Jan. 22, 2016:
Vera Lynn Sings: Domesticity, Glamour, and National Belonging on 1950s British Television

Guest Speaker
Dr. Christina Baade  
Associate Professor of Communications and Multimedia, McMaster University

Location: 2441 Humanities


In 1957, the 40-year-old Vera Lynn was featured for the first time on the popular BBC television show, This Is Your Life. As BBC Audience Research discovered, the episode had been watch by 21 percent of Britain’s adult population; respondents were “delighted” to see Lynn featured, noting that she was both “an ‘historic’ figure in the world of entertainment” and “at the height of her professional career and popularity.” To those familiar with the singer’s powerful place in British memory of the Second World War as an iconic “sweetheart of the Forces,” her status as an “‘historic’ figure” might be unsurprising, but the notion that she was at the peak of her popularity invites further investigation.

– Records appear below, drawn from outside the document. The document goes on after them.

Relaxed surfaces of Ag2CuSbSe4 (I-42m)

Miller indices refer to the conventional cell with roughly a = 5.8 Å, c = 12.5 Å. A slab's termination, or an adsorbate's site, needn't be the most stable one. Unless it was free, the lattice is the bulk crystal's, which may come from another functional.

A (101) slab with CuSbSe2 beyond the crystal's formula (10 Ag, 6 Cu, 6 Sb and 22 Se atoms), relaxed in r2SCAN+rVV10:
44
Lattice="5.7089 0 0 0 13.6771 0 0 0 29.9634" pbc="T T F"
Se 4.171 11.765 8.031
Cu 0.001 13.305 8.649
Se 4.411 7.401 8.909
Se 1.726 0.971 9.166
Ag 5.267 9.753 9.347
Sb 0.195 5.458 9.657
Sb 2.837 12.523 10.04
Se 4.064 3.812 10.395
Se 1.527 10.456 10.829
Ag 5.572 1.765 10.879
Ag 3.071 8.212 10.949
Se 1.446 6.341 11.793
Se 4.458 13.239 11.893
Cu 2.818 4.461 12.31
Cu 0.054 11.324 12.511
Se 1.436 2.576 12.94
Se 4.324 9.458 12.989
Ag 5.535 7.259 13.598
Ag 2.808 0.499 13.714
Se 4.167 5.142 14.184
Se 1.357 12.093 14.369
Sb 0.025 3.264 14.982
Sb 2.849 10.103 14.982
Se 1.357 8.113 15.594
Se 4.167 1.386 15.78
Ag 2.808 6.03 16.249
Ag 5.535 12.946 16.365
Se 1.436 3.952 17.023
Se 4.324 10.748 16.974
Cu 0.054 8.882 17.452
Cu 2.818 2.067 17.653
Se 4.458 6.966 18.07
Se 1.446 0.187 18.171
Ag 3.071 11.994 19.015
Ag 5.572 4.763 19.085
Se 1.527 9.749 19.134
Se 4.064 2.716 19.568
Sb 2.837 7.683 19.923
Sb 0.195 1.07 20.307
Ag 5.267 10.452 20.616
Se 1.726 5.557 20.797
Se 4.411 12.805 21.054
Cu 0.001 6.9 21.314
Se 4.171 8.441 21.932

A (101) slab (8 Ag, 4 Cu, 4 Sb and 16 Se atoms), relaxed in r2SCAN+rVV10:
32
Lattice="5.7089 0 0 0 13.6771 0 0 0 24.7756" pbc="T T F"
Se 0.87 4.791 7.584
Se 4.287 11.832 7.908
Cu 0.068 13.423 8.531
Se 4.213 7.507 8.773
Ag 2.614 3.734 8.929
Se 1.853 1.049 8.978
Ag 5.284 9.763 9.217
Sb 5.667 5.673 9.71
Sb 2.875 12.523 9.888
Se 4.338 3.679 10.7
Se 1.549 10.458 10.676
Ag 0.158 1.49 10.911
Ag 3.089 8.279 10.964
Se 1.455 6.359 11.718
Se 4.435 13.189 11.818
Cu 2.784 4.456 12.388
Cu 0.086 11.294 12.388
Se 4.435 9.399 12.957
Se 1.455 2.552 13.058
Ag 3.089 0.632 13.812
Ag 0.158 7.421 13.864
Se 4.338 5.232 14.075
Se 1.549 12.13 14.1
Sb 2.875 10.065 14.887
Sb 5.667 3.238 15.066
Ag 5.284 12.825 15.558
Ag 2.614 5.177 15.847
Se 1.853 7.862 15.797
Se 4.213 1.404 16.003
Cu 0.068 9.165 16.244
Se 4.287 10.756 16.868
Se 0.87 4.12 17.192

A (101) slab with Ag4Se4 beyond the crystal's formula (12 Ag, 4 Cu, 4 Sb and 20 Se atoms), relaxed in r2SCAN+rVV10:
40
Lattice="5.7089 0 0 0 13.6771 0 0 0 28.4472" pbc="T T F"
Se 1.474 10.019 8.071
Se 0.06 8.161 8.284
Se 3.919 12.453 8.362
Ag 3.84 9.632 9.027
Ag 5.466 0.577 9.117
Cu 0.127 11.546 9.252
Se 1.276 2.481 9.632
Ag 2.687 0.239 10.189
Se 4.177 5.056 10.584
Ag 5.696 7.096 10.624
Se 1.219 11.972 11.28
Sb 5.575 3.188 11.59
Sb 2.883 10.023 11.635
Se 3.998 1.302 12.343
Ag 2.718 6.068 12.471
Se 1.221 8.233 12.505
Ag 5.401 12.943 13.203
Se 1.387 3.962 13.494
Se 4.043 10.827 13.81
Cu 2.713 2.073 14.224
Cu 5.399 8.911 14.224
Se 4.043 6.996 14.637
Se 1.387 0.183 14.954
Ag 5.401 4.88 15.244
Se 1.221 9.59 15.942
Ag 2.718 11.754 15.976
Se 3.998 2.844 16.104
Sb 2.883 7.8 16.812
Sb 5.575 0.957 16.857
Se 1.219 5.85 17.167
Ag 5.696 10.727 17.823
Se 4.177 12.767 17.863
Ag 2.687 3.906 18.258
Se 1.276 1.664 18.815
Cu 0.127 6.277 19.196
Ag 5.466 3.568 19.33
Ag 3.84 8.19 19.42
Se 3.919 5.369 20.085
Se 0.06 9.662 20.163
Se 1.474 7.804 20.376

A (101) slab with Ag2Sb2Se4 beyond the crystal's formula (10 Ag, 4 Cu, 6 Sb and 20 Se atoms), relaxed in r2SCAN+rVV10:
40
Lattice="5.7089 0 0 0 13.6771 0 0 0 28.7103" pbc="T T F"
Se 4.325 11.643 7.528
Se 4.413 7.261 8.344
Ag 5.265 9.612 8.739
Sb 0.238 5.363 9.087
Sb 2.771 12.555 9.204
Se 4.015 3.782 9.765
Se 1.577 10.369 10.142
Ag 3.066 8.178 10.343
Ag 5.113 1.855 10.997
Se 4.525 13.055 11.115
Se 1.45 6.291 11.221
Cu 2.857 4.439 11.724
Cu 0.194 11.234 11.831
Se 4.338 9.463 12.34
Se 1.533 2.515 12.383
Ag 3.04 0.39 12.98
Ag 5.556 7.293 12.996
Se 4.196 5.151 13.581
Se 1.384 12.105 13.7
Sb 0.067 3.264 14.355
Sb 2.86 10.103 14.355
Se 1.384 8.1 15.011
Se 4.196 1.377 15.13
Ag 3.04 6.138 15.731
Ag 5.556 12.913 15.714
Se 1.533 4.013 16.327
Se 4.338 10.742 16.37
Cu 0.194 8.972 16.879
Cu 2.857 2.089 16.986
Se 1.45 0.238 17.49
Se 4.525 7.151 17.595
Ag 5.113 4.673 17.714
Ag 3.066 12.027 18.367
Se 1.577 9.836 18.568
Se 4.015 2.746 18.945
Sb 2.771 7.65 19.506
Sb 0.238 1.165 19.623
Ag 5.265 10.593 19.971
Se 4.413 12.944 20.366
Se 4.325 8.562 21.182

A (101) slab with Ag2CuSbSe2 beyond the crystal's formula (12 Ag, 6 Cu, 6 Sb and 22 Se atoms), relaxed in r2SCAN+rVV10:
46
Lattice="5.7089 0 0 0 13.6771 0 0 0 29.9634" pbc="T T F"
Se 4.19 11.641 8.014
Cu 5.638 13.318 8.482
Se 1.75 0.945 8.625
Se 4.444 7.369 8.805
Ag 5.349 9.69 9.38
Ag 2.03 3.362 9.595
Sb 0.27 5.535 9.688
Sb 2.813 12.506 9.955
Ag 0.073 1.552 10.66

             This paper considers Vera Lynn’s central place, as singer and host, on British television between 1956 and 1959, when she held an exclusive 3-year contract with the British Broadcasting Corporation. With the beginning of commercial Independent Television in 1955, the BBC turned to marketable performers, like Lynn, with her mainstream and chart-topping records, in order to win viewers—particularly women, whom it regarded as keepers of the household viewing schedule. The centerpiece of the contract was undoubtedly the primetime series Vera Lynn Sings, a lavishly produced variety show that also conveyed an atmosphere of “homeliness” and sincerity.

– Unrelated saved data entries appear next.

Ge 4.015 0 25.424
Ge 8.034 -0.002 25.424
Ge 2.009 3.475 25.424
Ge 6.025 3.477 25.425
Ge 10.041 3.477 25.425
Ge 0.001 6.956 25.425
Ge 4.017 6.956 25.425
Ge 8.033 6.955 25.425
Ge 2.009 10.434 25.425
Ge 8.035 -4.639 26.245
Ge 2.01 -1.16 26.247
Ge 6.025 -1.16 26.242
Ge 10.043 -1.16 26.246
Ge 0.002 2.318 26.247
Ge 4.018 2.318 26.247
Ge 8.034 2.317 26.246
Ge 2.01 5.795 26.242
Ge 6.026 5.796 26.246
Ge 10.043 5.797 26.243
Ge 0.002 9.275 26.246
Ge 4.018 9.275 26.246
Ge 6.023 -1.161 28.695
Ge 10.041 -1.162 28.701
Ge 0 2.317 28.703
Ge 4.016 2.317 28.703
Ge 8.032 2.316 28.701
Ge 2.008 5.793 28.696
Ge 6.024 5.795 28.701
Ge 10.042 5.796 28.697
Ge 0 9.274 28.701
Ge 4.016 9.274 28.701
Ge 8.033 9.273 28.7
Ge 2.008 12.752 28.703
Ge 4.018 -2.32 29.518
Ge 8.03 -2.319 29.512
Ge 2.009 1.158 29.521
Ge 6.025 1.156 29.518
Ge 10.042 1.158 29.517
Ge 0.002 4.636 29.518
Ge 4.016 4.636 29.518
Ge 8.036 4.637 29.513
Ge 2.009 8.111 29.513
Ge 6.025 8.114 29.517
Ge 10.042 8.113 29.518
Ge 0 11.593 29.519
Ge 8.029 -2.318 31.968
Ge 2.008 1.158 31.98
Ge 6.025 1.158 31.976
Ge 10.042 1.158 31.974
Ge 0 4.637 31.976
Ge 4.017 4.636 31.976
Ge 8.037 4.638 31.97
Ge 2.009 8.109 31.969
Ge 6.025 8.114 31.974
Ge 10.041 8.114 31.976
Ge 0 11.592 31.977
Ge 4.017 11.592 31.976
Ge 6.026 -3.48 32.793
Ge 10.036 -3.477 32.785
Ge 0.001 -0.002 32.797
Ge 4.018 -0.002 32.796
Ge 8.034 -0.002 32.792
Ge 2.009 3.478 32.796
Ge 6.03 3.479 32.786
Ge 10.042 3.477 32.793
Ge 0.001 6.956 32.793
Ge 4.018 6.956 32.793
Ge 8.034 6.955 32.793
Ge 2.009 10.427 32.785

A periodic cell with the fault and a point defect at one site (239 Ge and 1 Se atoms), relaxed in r2SCAN:
240
Lattice="12.0491 -6.9566 0 0 13.9131 0 0 0 32.8123" pbc="T T T"
Ge 10.035 -3.475 2.445
Ge 4.015 -0.023 2.438
Ge 8.037 -0.001 2.444
Ge 12.044 0.005 2.445
Ge 1.985 3.493 2.438
Ge 6.043 3.492 2.438
Ge 10.043 3.482 2.445
Ge 4.015 6.966 2.444
Ge 8.034 6.961 2.445
Ge 12.041 6.955 2.444
Ge 2.005 10.433 2.444
Ge 6.024 10.433 2.445
Ge 4.014 2.321 3.134
Ge 8.032 -4.636 3.27
Ge 12.04 -4.64 3.263
Ge 6.033 -1.161 3.264
Ge 10.042 -1.159 3.272
Ge 8.039 2.316 3.263
Ge 2.008 5.81 3.263
Ge 6.023 5.809 3.263
Ge 10.037 5.798 3.272
Ge -0.001 9.279 3.27
Ge 4.015 9.282 3.272
Ge 1.999 12.752 3.263
Ge 8.032 -4.634 5.727
Ge 12.017 -4.626 5.717
Ge 6.031 -1.191 5.718
Ge 10.032 -1.153 5.729
Se 4.012 2.32 5.735
Ge 8.061 2.331 5.718
Ge 1.981 5.824 5.718
Ge 6.047 5.82 5.718
Ge 10.046 5.804 5.729
Ge 0 9.279 5.727
Ge 4.014 9.269 5.729
Ge 2 12.725 5.717
Ge 8.038 -2.325 6.555
Ge 12.041 -2.313 6.555
Ge 1.853 1.073 6.609
Ge 6.176 1.07 6.608
Ge 10.047 1.162 6.551
Ge 8.037 4.643 6.556
Ge 12.043 4.633 6.553
Ge 4.012 4.821 6.609
Ge 2.002 8.129 6.554
Ge 6.027 8.125 6.551
Ge 10.031 8.119 6.553
Ge 4.015 11.59 6.555
Ge 10.041 -5.793 9.028
Ge 8.032 -2.317 9.028
Ge 12.045 -2.315 9.034
Ge 1.983 1.147 9.048
Ge 6.05 1.146 9.048
Ge 10.039 1.163 9.027
Ge 8.035 4.642 9.034
Ge 4.015 4.671 9.048
Ge 2.007 8.118 9.028
Ge 6.025 8.116 9.027
Ge 0.001 11.596 9.027
Ge 4.015 11.593 9.034
Ge 8.031 -4.636 9.847
Ge 10.035 -1.155 9.849
Ge 4.016 2.321 9.821
Ge 12.047 2.32 9.847
Ge 10.044 5.802 9.849
Ge 4.015 9.272 9.849
Ge 12.038 -4.63 9.859
Ge 6.023 -1.169 9.859
Ge 8.041 2.326 9.859
Ge 1.996 5.805 9.859
Ge 6.033 5.804 9.859
Ge 2.007 12.744 9.859
Ge 8.033 -4.636 12.304
Ge 12.048 -4.632 12.313
Ge 2.011 -1.16 12.313
Ge 6.022 -1.16 12.313
Ge 10.04 -1.157 12.306
Ge 4.016 2.321 12.292
Ge 8.034 2.325 12.313
Ge 2.004 5.799 12.314
Ge 6.029 5.799 12.313
Ge 10.041 5.8 12.306
Ge 0 9.278 12.303
Ge 4.016 9.277 12.306
Ge 10.037 -3.475 13.126
Ge 0 0.002 13.123
Ge 4.016 0.007 13.123
Ge 8.031 0.002 13.123
Ge 12.045 0.004 13.126
Ge 2.012 3.478 13.124
Ge 6.019 3.478 13.123
Ge 10.043 3.482 13.126
Ge 4.015 6.958 13.123
Ge 8.035 6.961 13.126
Ge 2.007 10.433 13.126
Ge 6.024 10.433 13.126
Ge 6.025 -3.479 15.583
Ge 10.039 -3.476 15.583
Ge 0 0.002 15.581
Ge 4.016 0.002 15.58
Ge 8.033 0.001 15.581
Ge 12.048 0.002 15.583
Ge 2.009 3.479 15.581
Ge 6.024 3.479 15.58
Ge 10.042 3.48 15.583
Ge 4.016 6.957 15.581
Ge 8.034 6.959 15.583
Ge 2.007 10.434 15.583
Ge 10.041 -5.796 16.401
Ge 4.015 -2.318 16.398
Ge 8.031 -2.318 16.401
Ge 2.008 1.16 16.399
Ge 6.024 1.16 16.399
Ge 10.039 1.161 16.4
Ge -0.001 4.638 16.398
Ge 4.016 4.638 16.399
Ge 8.032 4.639 16.398
Ge 2.008 8.116 16.401
Ge 6.023 8.116 16.401
Ge 0 11.596 16.401
Ge 10.041 -5.796 18.858
Ge 4.015 -2.319 18.856
Ge 8.031 -2.318 18.858
Ge 12.048 -2.318 18.856
Ge 2.007 1.16 18.857
Ge 6.024 1.16 18.857
Ge 10.039 1.16 18.858
Ge 4.015 4.638 18.857
Ge 8.032 4.638 18.856
Ge 2.007 8.116 18.858
Ge 6.024 8.116 18.858
Ge -0.001 11.595 18.858
Ge 8.031 -4.638 19.674
Ge 2.007 -1.159 19.674
Ge 6.022 -1.159 19.674
Ge 10.039 -1.159 19.674
Ge -0.001 2.32 19.674
Ge 4.015 2.319 19.674
Ge 8.03 2.32 19.674
Ge 12.047 2.319 19.674
Ge 2.006 5.796 19.674
Ge 6.023 5.796 19.674
Ge 10.039 5.797 19.674
Ge 4.014 9.275 19.674
Ge 8.032 -4.638 22.129
Ge 2.008 -1.16 22.128
Ge 6.022 -1.159 22.128
Ge 10.039 -1.16 22.129
Ge -0.001 2.32 22.128
Ge 4.015 2.319 22.129
Ge 8.031 2.319 22.128
Ge 12.048 2.319 22.129
Ge 2.007 5.796 22.128
Ge 6.024 5.797 22.128
Ge 10.04 5.797 22.129
Ge 4.015 9.275 22.129
Ge 12.048 -6.957 22.948
Ge 8.03 0 22.948
Ge 12.047 -0.001 22.95
Ge 10.039 3.477 22.95
Ge 4.014 6.955 22.948
Ge 8.03 6.956 22.95
Ge 2.006 10.434 22.95
Ge 6.022 10.435 22.95
Ge 10.039 -3.479 22.95
Ge 4.014 0 22.951
Ge 2.006 3.478 22.951
Ge 6.022 3.478 22.95
Ge 12.048 -6.957 25.426
Ge 10.039 -3.479 25.428
Ge 4.014 -0.001 25.429
Ge 8.029 0 25.426
Ge 12.046 -0.001 25.428
Ge 2.006 3.477 25.429
Ge 6.022 3.478 25.429
Ge 10.039 3.478 25.428
Ge 4.014 6.955 25.426
Ge 8.03 6.956 25.428
Ge 2.006 10.434 25.428
Ge 6.022 10.434 25.428
Ge 8.031 -4.638 26.249
Ge 12.048 -4.638 26.25
Ge 2.007 -1.16 26.249
Ge 6.023 -1.159 26.249
Ge 10.038 -1.159 26.247
Ge 8.031 2.318 26.249
Ge 12.048 2.319 26.249
Ge 2.007 5.797 26.249
Ge 6.023 5.797 26.249
Ge 10.041 5.798 26.247
Ge 4.015 9.273 26.247
Ge 4.015 2.319 26.251
Ge 12.046 -4.638 28.705
Ge 6.022 -1.16 28.705
Ge 10.035 -1.158 28.702
Ge 4.014 2.319 28.707
Ge 8.03 2.319 28.705
Ge 12.046 2.319 28.704
Ge 2.005 5.797 28.705
Ge 6.022 5.797 28.705
Ge 10.04 5.799 28.701
Ge 4.013 9.272 28.701
Ge 8.03 9.275 28.704
Ge 2.005 12.753 28.705
Ge 10.039 -5.797 29.522
Ge 8.03 -2.319 29.522
Ge 12.044 -2.317 29.518
Ge 2.006 1.16 29.524
Ge 6.023 1.16 29.524
Ge 10.039 1.16 29.522
Ge 4.014 4.638 29.524
Ge 8.033 4.64 29.517
Ge 12.047 4.638 29.522
Ge 2.006 8.116 29.522
Ge 6.022 8.116 29.522
Ge 4.014 11.591 29.517
Ge 10.038 -5.795 31.98
Ge 8.03 -2.319 31.98
Ge 12.04 -2.313 31.974
Ge 2.005 1.161 31.983
Ge 6.022 1.16 31.983
Ge 10.039 1.161 31.98
Ge 4.013 4.64 31.984
Ge 8.036 4.643 31.974
Ge 12.047 4.638 31.98
Ge 2.005 8.117 31.98
Ge 6.023 8.117 31.98
Ge 4.014 11.588 31.974
Ge 6.023 -3.478 32.798
Ge 10.038 -3.476 32.798
Ge 4.014 -0.004 32.792
Ge 8.032 0 32.798
Ge 12.046 0.003 32.799
Ge 2.002 3.483 32.792
Ge 6.027 3.482 32.792
Ge 10.04 3.48 32.798
Ge 4.014 6.96 32.798
Ge 8.032 6.959 32.798
Ge 12.046 6.957 32.798
Ge 2.006 10.435 32.798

Drawing upon the extensive archive of production documents housed in the BBC Written Archives Centre, as well as contemporary criticism, this paper examines how the show situated Lynn within the frameworks of feminine domesticity, middle class aspirations, professionalism, and national belonging—both aurally and visually. It also examines how Lynn positioned herself within the show, as a contemporary music star performing in dialogue with the past.
The paper closes with a reflection on the significance of this work for popular music historiography. Dominant histories of postwar popular music have focused on the development of the rock genre and celebrated bands like the Beatles for their embodiment of youth, innovation, masculinity, and an oppositional, anti-mainstream stance. These narratives have failed to account for the contributions of non-rock musicians, especially mature women like Lynn, who are associated with femininity, nostalgia, commercialism, and the seemingly conservative mainstream. Recovering Lynn’s postwar career, repertory, and performing personas thus contributes to the development of a more accurate, more complex, and more inclusive understanding of postwar popular music culture and society.